By far and away our most popular canoe is the Lakota. It is a nice versatile size with ample space for a family while being lovely to paddle solo. We first designed this canoe back in 2008 and from the first moment of launching we knew it was a winner. It is an adaptation of a design prepared for us by Jemwatercraft in America, called the Iroquois. You can still buy those plans from Jem.
Light enough to carry single handed on your shoulders (about 28kg) and easily transported on a car, the Lakota is 15'6" long, 36" in the beam and about 20" high.
A key feature of the Lakota is tumblehome, where the upper panel slopes inwards. This makes padding much less fatiguing than many other canoe designs. 
The Lakota has three thwarts (seats) which are arranged asymmetrically to enable the canoe to be paddled in either direction depending on the number of people on board. 
Plenty of space for camping equipment etc. 
The very low draught enables the Lakota to glide through very shallow water. 

Lakota 17

The Lakota 17  is a 17' version of the standard Lakota. It is about 400mm longer and slightly wider in the beam.

These are £200 more than the standard Lakota, take a little longer to build, and weigh about 33kg. You would struggle to get this canoe up on your shoulders but it is easily carried by 2 of you.

Before I let you build one I tend to insist you try the standard Lakota first as people often find that it is sufficient for their needs.
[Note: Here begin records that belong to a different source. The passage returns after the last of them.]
DFT results

Task: estimate the r²SCAN+D3(BJ)-ATM result for a (110) slab of Ti$_2$NbCN$_2$ (I4/mmm, tetragonal) (8.6 Å thick layer).
Answer: E$_{surf}$ 1.71 J/m²

Task: estimate the r²SCAN result for Ti$_9$Fe$_2$Au$_{16}$ (Imm2, orthorhombic) (pair in the middle configuration).
Answer: shortest Fe···Fe pair distance d$_{min}$ 3.435 Å

Q: What does TM give for the point defect Ca$_{\mathrm{Cu}}$ in Cu$_2$CdSiS$_4$ (Pmn2$_1$, orthorhombic) (1 of 8 replaced) (remark: doubtful: it includes the strain energy of another functional's geometry)?
A: The substitution energy E$_{sub}$ is -1.47 eV.

Task: estimate the SevenNet-l3i5 (machine-learned potential) result for the point defect V$_{\mathrm{Pd}}^{×}$ (site 2 of 2) in PtPd$_3$Se$_8$ (C2/m, monoclinic) (36-atom supercell, elemental reference states) (remark: doubtful: it includes the strain energy of another functional's geometry).
Answer: formation energy E$_f$ 1.36 eV

Q: What does GGA-PBEsol give for SrPb$_2$F$_6$ (Immm, orthorhombic)?
A: The atomic volume is 16.7 Å3/atom.

Task: estimate the DFT-LDA result for the point defect Sb$_{\mathrm{Ge}}$ (site 2 of 9) in Ge$_9$Si$_5$ (Cm, monoclinic) (1 of 27 replaced) (remark: doubtful: it includes the strain energy of another functional's geometry).
Answer: substitution energy E$_{sub}$ 1.02 eV

Q: What does HSE give for the point defect Nb$_{\mathrm{Si}}$ in beta-trisilicon tetranitride (P6$_3$/m, hexagonal) (Nb doping level: 16.7%) (remark: doubtful: differences from other cells or methods may come from unequal k-meshes, smearings or other settings)?
A: The max. atomic spin moment m$_s$ is 0.214 Bohr magnetons.

Q: What does HSE give for a (001) slab of In$_2$SnO$_5$ (Cmcm, orthorhombic) (5.2 Å thick layer)?
A: The E$_{surf}$ is 1.31 J/m².

Q: What does LC-ωPBE give for In$_4$Ta$_4$CO$_{15}$ (P1, triclinic)?
A: The calculated widest gap in the density of states around E$_F$ is 7.874 eV, the calculated ε(lowest unoccupied) − ε(highest occupied) is 7.874 eV and the max. atomic spin moment m$_s$ is 1.206 Bohr magnetons.

Q: What does AM05 give for the point defect S$_{\mathrm{N}}$ (next to 3 Hf and 3 Nb) in HfTiNbN$_3$ (P3m1, trigonal) (1 of 27 replaced) (remark: doubtful: the result may have an error that comes from the set-up or the analysis)?
A: The density of electronic states g(E) within roughly 0.4 eV on either side of the Fermi level is 0.408 states/eV per atom.

Q: What does GGA-PBEsol give for a (100) slab of Pb$_4$SnS$_5$ (I4/m, tetragonal) (13.9 Å thick layer)?
A: The E$_{surf}$ is 0.38 J/m².

Task: estimate the HISS result for a (100) slab of CaMnOS (Cmc2$_1$, orthorhombic) (9.4 Å thick layer) (remark: not the ground state).
Answer: max. atomic spin moment m$_s$ 4.217 Bohr magnetons

Q: What does r²SCAN give for the point defect Ta$_{\mathrm{Si}}^{×}$ in TaNb$_2$SiC$_4$ (P3m1, trigonal) (32-atom supercell, elemental reference states)?
A: The formation energy E$_f$ is -0.51 eV.

Q: What does GGA-PBEsol give for a thin (001)-oriented layer of LaBiO$_4$ (ca. 10 Å thick, in the ordered crystal's own setting)?
A: The calculated band gap E$_g$ is 0.64 eV.

Q: What does DFT-LDA give for the point defect Ca$_{\mathrm{Ti}}$ in ramsdellite titania (Pnma, orthorhombic) (Ca doping level: 25%)?
A: The M$_{tot}$ per cell is 2 Bohr magnetons and the max. atomic spin moment m$_s$ is 1.052 Bohr magnetons.

Task: estimate the HSE result for a (100) slab of GaAl$_2$AsSb$_2$ (I$\bar{4}$m2, tetragonal) (8.5 Å thick layer).
Answer: calculated direct band gap 1.468 eV

Q: What does PET-MAD-S 1.6 (machine-learned potential) give for a (10$\bar{1}$0) slab of rhombohedral polonium (12.4 Å thick layer)?
A: The E$_{surf}$ is 0.19 J/m².

Q: What does r²SCAN give for the point defect Sb$_{\mathrm{As}}$ (site 1 of 3) in Al$_6$PAs$_5$ (C222, orthorhombic) (1 of 10 replaced)?
A: The a is 5.690 Å, the b is 17.02 Å, the c-axis length is 5.689 Å, the ⟨d$_{NN}$⟩ (dopant site, 4-fold coordination) is 2.601 Å and the relative change in mean atomic volume is 2.182 %.

Task: estimate the r²SCAN+SOC result for the point defect Hf$_{\mathrm{Nb}}$ in TiNbWAl$_9$ (Cm, monoclinic) (1 of 5 replaced).
Answer: density of electronic states g(E) within roughly 0.4 eV on either side of the Fermi level 0.233 states/eV per atom

Task: estimate the DD-RSH-CAM result for a neutral O vacancy (3-fold site) in RbScSe2O6 (P63mc) (40-atom cell).
Answer: calculated widest gap in the density of states around E$_F$ 5.190 eV and calculated ε(lowest unoccupied) − ε(highest occupied) 5.190 eV
Measurements on undoped RbScSe2O6 (P63mc) find an optical gap of 4.9 eV (298 K, UV-vis diffuse reflectance).

Q: What does sX-LDA give for the (100) surface of BeCu2Br4 (I-42m) (5.6 Å film)?
A: The conduction band minimum below the vacuum level is 3.13 eV.

Task: estimate the GGA-PBEsol result for Cd5HgTe6 (P1).
Answer: calculated widest gap in the density of states around E$_F$ 0.329 eV and calculated ε(lowest unoccupied) − ε(highest occupied) 0.329 eV

Q: What does GGA-PBEsol give for ScSnGe2 (Cmcm)?
A: The atomic volume is 19.9 Å3/atom.

Task: estimate the WC result for a (110) slab of TiWB$_2$ (Amm2, orthorhombic) (6.6 Å thick layer).
Answer: density of electronic states g(E) within roughly 0.2 eV on either side of the Fermi level 0.432 states/eV per atom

However if you want to take the whole family, or you are keen to ensure plenty of space and carrying capacity, this model might well be your preferred option.

The Lakota 17 can be transported on a car, especially if you have an estate.

Longer canoes can be harder to store.. Something to bear in mind. 


The Huron is our shortest lightest canoe. It is just 13 feet long and weighs around 20kg.

Based on the Lakota we make very few of these as I don't feel they have the stability of the original Lakota. That said, people who have built them have been very positive about their canoes. They are light and agile on the water and although primarily for solo paddling, they will happily take two people. 

The cost of the Huron is the same as the standard Lakota.

Before you build your canoe I will get you to try a standard Lakota on the water. Canoe sizes are misleading. The only way to tell the size is to get in one and paddle! They are smaller than you think, but look immense on the workbench. 

Other canoe designs

Sometimes people ask us if they can build their own designs here. The answer is a qualified yes.

I only accept other designs here if I have had sight of the plans before you book. This is to ensure that the design is feasible here.

The other thing I insist on is that you bring full sized templates with you.

These days full sized templates are rarely sold when you buy plans. If your plans don't include full size templates you will need to loft them up yourself before you arrive. This is a time consuming and painstaking process but vital before you build your canoe. A bit like drawing a graph at school you have to plot out points and join them together with a curved line. Wallpaper lining paper or similar is fine for this.

You need to be aware that building designs other than our own will require permission from the designer (if you have bought plans from a canoe design company you will have been given permission to build one canoe, unless it states otherwise) 

To avoid disappointment please discuss all these elements with us before you book. It will inevitably be more costly than a standard Lakota owing to the additional workshop time required. 

Note the canoe on the picture is actually the standard Lakota! This illustrates just how many people it will carry.. Just about! Buoyancy aids should be worn at all times... 

Stanley Small Craft designs

Paul from Stanley Small Craft, has developed a range of canoe building plans, including the Peasemarsh range, which bear a striking resemblance to our Birchcanoes Lakota range.  I built one of  the smallest of his range this summer, as a try-out. It is the Peasemarsh 10, and is only 10 feet long. You are welcome to build one of this range instead of a Lakota if you prefer. However, you will need to purchase your templates from Stanley Small Craft before you come ( we are planning to offer these for sale on this site in due course).